* TASK BRIEF *
According to the XML handling article below, in which library is the XMLDocument class located?

* SELECTED EXCERPT *
....

XML Handling Part 2- The XMLDocument class, Creating an XML

Name: *
My email: *
Recipient email: *
Message: *
Fields marked as bold are compulsory.
You haven't filled in compulsory values. The email is not correct

In the previous article we talked about XML. We found out what XML is and how we can read its contents using XmlTextReader. We are now ready to look into XMLDocument, a more modern way to take control of an XML file. We will also learn how to create a new XML file.
 
 

The XmlDocument

If you have read the last article you must be getting familiar with XMLs. We succeeded in retrieving data from an XML file using XmlTextReader. This is the XML we used last time.
 
<?xml version="1.0" encoding="utf-8"?>
<SmsDataSet>
  <Sms>
    <Id>0</Id>
    <Numbers>+306931234567</Numbers>
    <Body>Good morning!</Body>
    <SmsType>0</SmsType>
    <Time>2012-02-05T21:11:19.075+02:00</Time>
    <ThreadId>3</ThreadId>
    <Status>2</Status>
    <ChatType>0</ChatType>
  </Sms>
  <Sms>
    <Id>1</Id>
    <Numbers>+306931234567</Numbers>
    <Body>How are you?</Body>
    <SmsType>0</SmsType>
    <Time>2012-02-07T07:47:48.005+02:00</Time>
    <ThreadId>3</ThreadId>
    <Status>2</Status>
    <ChatType>0</ChatType>
  </Sms>
  <Sms>
    <Id>2</Id>
    <Numbers>+306931234567</Numbers>
    <Body>Bon Voyage!</Body>
    <SmsType>0</SmsType>
    <Time>2012-02-09T20:24:19.069+02:00</Time>
    <ThreadId>3</ThreadId>
    <Status>2</Status>
    <ChatType>0</ChatType>
  </Sms>
</SmsDataSet>
 
We created an XMLReader object and looped over all nodes till we found the ones we wanted, the Body tags. We will now use the XMLDocument class, located in the System.Xml library. In order to get a first idea of how the XMLDocument works, we will do about the same thing. Instead of using XmlTextReader's Read method, we will search all nodes using the XMLDocument's ChildNodes parameter. ChildNodes is a very useful method to get a list (an XmlNodeList actually) of all first level child nodes.

....

* RAW DATA *
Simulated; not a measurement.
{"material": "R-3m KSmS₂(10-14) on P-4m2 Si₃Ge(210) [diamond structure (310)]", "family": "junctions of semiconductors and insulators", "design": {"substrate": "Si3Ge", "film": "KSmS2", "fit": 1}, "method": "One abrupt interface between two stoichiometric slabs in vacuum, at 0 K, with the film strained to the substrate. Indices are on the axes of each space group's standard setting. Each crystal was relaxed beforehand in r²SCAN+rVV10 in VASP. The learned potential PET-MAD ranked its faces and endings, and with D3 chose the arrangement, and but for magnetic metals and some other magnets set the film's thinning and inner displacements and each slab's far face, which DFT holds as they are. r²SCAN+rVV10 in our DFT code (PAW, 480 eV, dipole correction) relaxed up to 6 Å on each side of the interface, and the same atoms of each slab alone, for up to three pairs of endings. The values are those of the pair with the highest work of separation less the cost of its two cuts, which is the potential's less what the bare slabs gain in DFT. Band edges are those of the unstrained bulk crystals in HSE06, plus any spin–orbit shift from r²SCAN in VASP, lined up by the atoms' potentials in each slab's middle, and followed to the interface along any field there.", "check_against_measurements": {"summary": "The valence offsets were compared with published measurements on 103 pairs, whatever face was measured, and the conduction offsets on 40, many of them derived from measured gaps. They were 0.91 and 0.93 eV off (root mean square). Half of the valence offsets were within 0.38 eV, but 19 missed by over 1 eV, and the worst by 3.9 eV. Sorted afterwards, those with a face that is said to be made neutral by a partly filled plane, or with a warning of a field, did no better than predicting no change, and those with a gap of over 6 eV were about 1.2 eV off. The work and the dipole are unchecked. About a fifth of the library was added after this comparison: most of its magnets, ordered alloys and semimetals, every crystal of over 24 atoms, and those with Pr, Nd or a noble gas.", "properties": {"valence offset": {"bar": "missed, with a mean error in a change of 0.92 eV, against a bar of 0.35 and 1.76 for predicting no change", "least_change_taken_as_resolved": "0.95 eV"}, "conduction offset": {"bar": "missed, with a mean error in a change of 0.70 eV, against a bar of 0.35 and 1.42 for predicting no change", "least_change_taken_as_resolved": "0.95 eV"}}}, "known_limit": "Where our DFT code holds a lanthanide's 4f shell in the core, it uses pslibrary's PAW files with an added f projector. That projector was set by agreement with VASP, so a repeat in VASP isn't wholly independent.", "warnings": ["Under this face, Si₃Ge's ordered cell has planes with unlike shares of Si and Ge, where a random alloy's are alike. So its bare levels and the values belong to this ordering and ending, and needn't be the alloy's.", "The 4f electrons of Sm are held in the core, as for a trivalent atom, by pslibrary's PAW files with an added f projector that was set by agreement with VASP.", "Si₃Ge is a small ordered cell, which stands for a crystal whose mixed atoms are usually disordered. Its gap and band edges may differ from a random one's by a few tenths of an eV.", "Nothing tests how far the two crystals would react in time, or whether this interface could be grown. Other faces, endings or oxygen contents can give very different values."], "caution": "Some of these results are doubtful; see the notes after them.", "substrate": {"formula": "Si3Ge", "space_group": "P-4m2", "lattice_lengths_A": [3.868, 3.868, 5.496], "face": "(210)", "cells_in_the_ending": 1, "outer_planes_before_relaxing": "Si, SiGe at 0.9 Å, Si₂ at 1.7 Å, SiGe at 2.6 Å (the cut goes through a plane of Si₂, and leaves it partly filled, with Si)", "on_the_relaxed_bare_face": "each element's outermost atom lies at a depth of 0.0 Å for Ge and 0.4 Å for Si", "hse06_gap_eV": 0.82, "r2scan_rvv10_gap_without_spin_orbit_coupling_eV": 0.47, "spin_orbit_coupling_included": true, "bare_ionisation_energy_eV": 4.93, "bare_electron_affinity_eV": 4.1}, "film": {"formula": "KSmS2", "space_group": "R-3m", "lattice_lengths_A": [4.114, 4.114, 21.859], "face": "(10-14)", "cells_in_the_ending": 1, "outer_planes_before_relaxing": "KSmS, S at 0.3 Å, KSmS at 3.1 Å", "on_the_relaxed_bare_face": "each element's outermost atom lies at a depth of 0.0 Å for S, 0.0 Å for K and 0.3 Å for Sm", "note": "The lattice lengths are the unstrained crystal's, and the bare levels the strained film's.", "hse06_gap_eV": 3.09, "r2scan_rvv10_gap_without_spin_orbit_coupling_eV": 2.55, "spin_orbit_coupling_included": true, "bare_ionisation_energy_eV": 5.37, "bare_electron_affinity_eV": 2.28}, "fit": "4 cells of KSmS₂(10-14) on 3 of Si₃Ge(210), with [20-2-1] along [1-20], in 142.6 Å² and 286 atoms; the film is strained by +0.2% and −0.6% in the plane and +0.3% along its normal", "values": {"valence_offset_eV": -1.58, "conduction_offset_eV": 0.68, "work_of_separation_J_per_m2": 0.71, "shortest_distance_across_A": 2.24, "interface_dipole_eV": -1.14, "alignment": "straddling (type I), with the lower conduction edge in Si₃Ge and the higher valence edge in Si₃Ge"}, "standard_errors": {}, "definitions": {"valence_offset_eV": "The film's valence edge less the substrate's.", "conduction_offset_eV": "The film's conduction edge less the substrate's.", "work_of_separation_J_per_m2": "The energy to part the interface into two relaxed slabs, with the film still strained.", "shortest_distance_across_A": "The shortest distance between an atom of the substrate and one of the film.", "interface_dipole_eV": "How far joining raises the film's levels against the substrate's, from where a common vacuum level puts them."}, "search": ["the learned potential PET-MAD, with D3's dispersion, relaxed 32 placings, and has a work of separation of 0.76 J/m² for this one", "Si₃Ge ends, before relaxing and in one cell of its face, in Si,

....

* ANSWER BELOW *
The System.Xml library.